-- Task to carry out --
Each line with the string "doubtful" is to be copied from the records below.

Dataset entries
..........
Relaxed structures: NbCrN

In NbCrN, one Cr atom in 8 was replaced by Ti, Mn or Mo. All runs used one cell of 24 atoms, in which the atoms and the lattice relaxed.

Ti substituting for Cr in NbCrN (P4/nmm), 1 in 8, relaxed in PBE:
{"group": "I4mm", "cell": {"a": 6.076, "c": 14.8}, "sites": [["Cr", "2a", 0, 0, 0.9559], ["Cr", "4b", 0, 0.5, 0.4576], ["Cr", "8c", 0.2436, 0.2436, 0.0434], ["N", "2a", 0, 0, 0.3179], ["N", "2a", 0, 0, 0.8186], ["N", "4b", 0, 0.5, 0.3198], ["N", "8c", 0.2496, 0.2496, 0.6801], ["Nb", "2a", 0, 0, 0.163], ["Nb", "2a", 0, 0, 0.6625], ["Nb", "4b", 0, 0.5, 0.162], ["Nb", "8c", 0.2486, 0.2486, 0.8369], ["Ti", "2a", 0, 0, 0.4615]]}

Ti substituting for Cr in NbCrN (P4/nmm), 1 in 8, relaxed in r2SCAN:
{"group": "I4mm", "cell": {"a": 6.047, "c": 14.775}, "sites": [["Cr", "2a", 0, 0, 0.9559], ["Cr", "4b", 0, 0.5, 0.4577], ["Cr", "8c", 0.2436, 0.2436, 0.0433], ["N", "2a", 0, 0, 0.3179], ["N", "2a", 0, 0, 0.8177], ["N", "4b", 0, 0.5, 0.319], ["N", "8c", 0.2497, 0.2497, 0.6808], ["Nb", "2a", 0, 0, 0.1616], ["Nb", "2a", 0, 0, 0.6612], ["Nb", "4b", 0, 0.5, 0.1607], ["Nb", "8c", 0.2482, 0.2482, 0.8381], ["Ti", "2a", 0, 0, 0.462]]}

Mn substituting for Cr in NbCrN (P4/nmm), 1 in 8, relaxed in PBE (doubtful):
{"group": "I4mm", "cell": {"a": 6.047, "c": 14.704}, "sites": [["Cr", "2a", 0, 0, 0.9575], ["Cr", "4b", 0, 0.5, 0.4571], ["Cr", "8c", 0.2494, 0.2494, 0.043], ["Mn", "2a", 0, 0, 0.4554], ["N", "2a", 0, 0, 0.3206], ["N", "2a", 0, 0, 0.8193], ["N", "4b", 0, 0.5, 0.3197], ["N", "8c", 0.2499, 0.2499, 0.1806], ["Nb", "2a", 0, 0, 0.1625], ["Nb", "2a", 0, 0, 0.6616], ["Nb", "4b", 0, 0.5, 0.1624], ["Nb", "8c", 0.25, 0.25, 0.8375]]}

Mn substituting for Cr in NbCrN (P4/nmm), 1 in 8, relaxed in r2SCAN (doubtful):
{"group": "I4mm", "cell": {"a": 6.016, "c": 14.686}, "sites": [["Cr", "2a", 0, 0, 0.9578], ["Cr", "4b", 0, 0.5, 0.4573], ["Cr", "8c", 0.2497, 0.2497, 0.0427], ["Mn", "2a", 0, 0, 0.4558], ["N", "2a", 0, 0, 0.3201], ["N", "2a", 0, 0, 0.8185], ["N", "4b", 0, 0.5, 0.3189], ["N", "8c", 0.2499, 0.2499, 0.1814], ["Nb", "2a", 0, 0, 0.1611], ["Nb", "2a", 0, 0, 0.6601], ["Nb", "4b", 0, 0.5, 0.161], ["Nb", "8c", 0.2497, 0.2497, 0.8389]]}

Mo substituting for Cr in NbCrN (P4/nmm), 1 in 8, relaxed in PBE:
{"group": "I4mm", "cell": {"a": 6.066, "c": 14.867}, "sites": [["Cr", "2a", 0, 0, 0.9569], ["Cr", "4b", 0, 0.5, 0.4569], ["Cr", "8c", 0.2458, 0.2458, 0.0444], ["Mo", "2a", 0, 0, 0.458], ["N", "2a", 0, 0, 0.3147], ["N", "2a", 0, 0, 0.8202], ["N", "4b", 0, 0.5, 0.3195], ["N", "8c", 0.2496, 0.2496, 0.6807], ["Nb", "2a", 0, 0, 0.1628], ["Nb", "2a", 0, 0, 0.6627], ["Nb", "4b", 0, 0.5, 0.1627], ["Nb", "8c", 0.2486, 0.2486, 0.8365]]}

Mo substituting for Cr in NbCrN (P4/nmm), 1 in 8, relaxed in r2SCAN:
{"group": "I4mm", "cell": {"a": 6.037, "c": 14.847}, "sites": [["Cr", "2a", 0, 0, 0.957], ["Cr", "4b", 0, 0.5, 0.4571], ["Cr", "8c", 0.2459, 0.2459, 0.0442], ["Mo", "2a", 0, 0, 0.4582], ["N", "2a", 0, 0, 0.3142], ["N", "2a", 0, 0, 0.8195], ["N", "4b", 0, 0.5, 0.3187], ["N", "8c", 0.2495, 0.2495, 0.6814], ["Nb", "2a", 0, 0, 0.1615], ["Nb", "2a", 0, 0, 0.6615], ["Nb", "4b", 0, 0.5, 0.1612], ["Nb", "8c", 0.2486, 0.2486, 0.8378]]}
..........
-- Output --
Mn substituting for Cr in NbCrN (P4/nmm), 1 in 8, relaxed in PBE (doubtful):
Mn substituting for Cr in NbCrN (P4/nmm), 1 in 8, relaxed in r2SCAN (doubtful):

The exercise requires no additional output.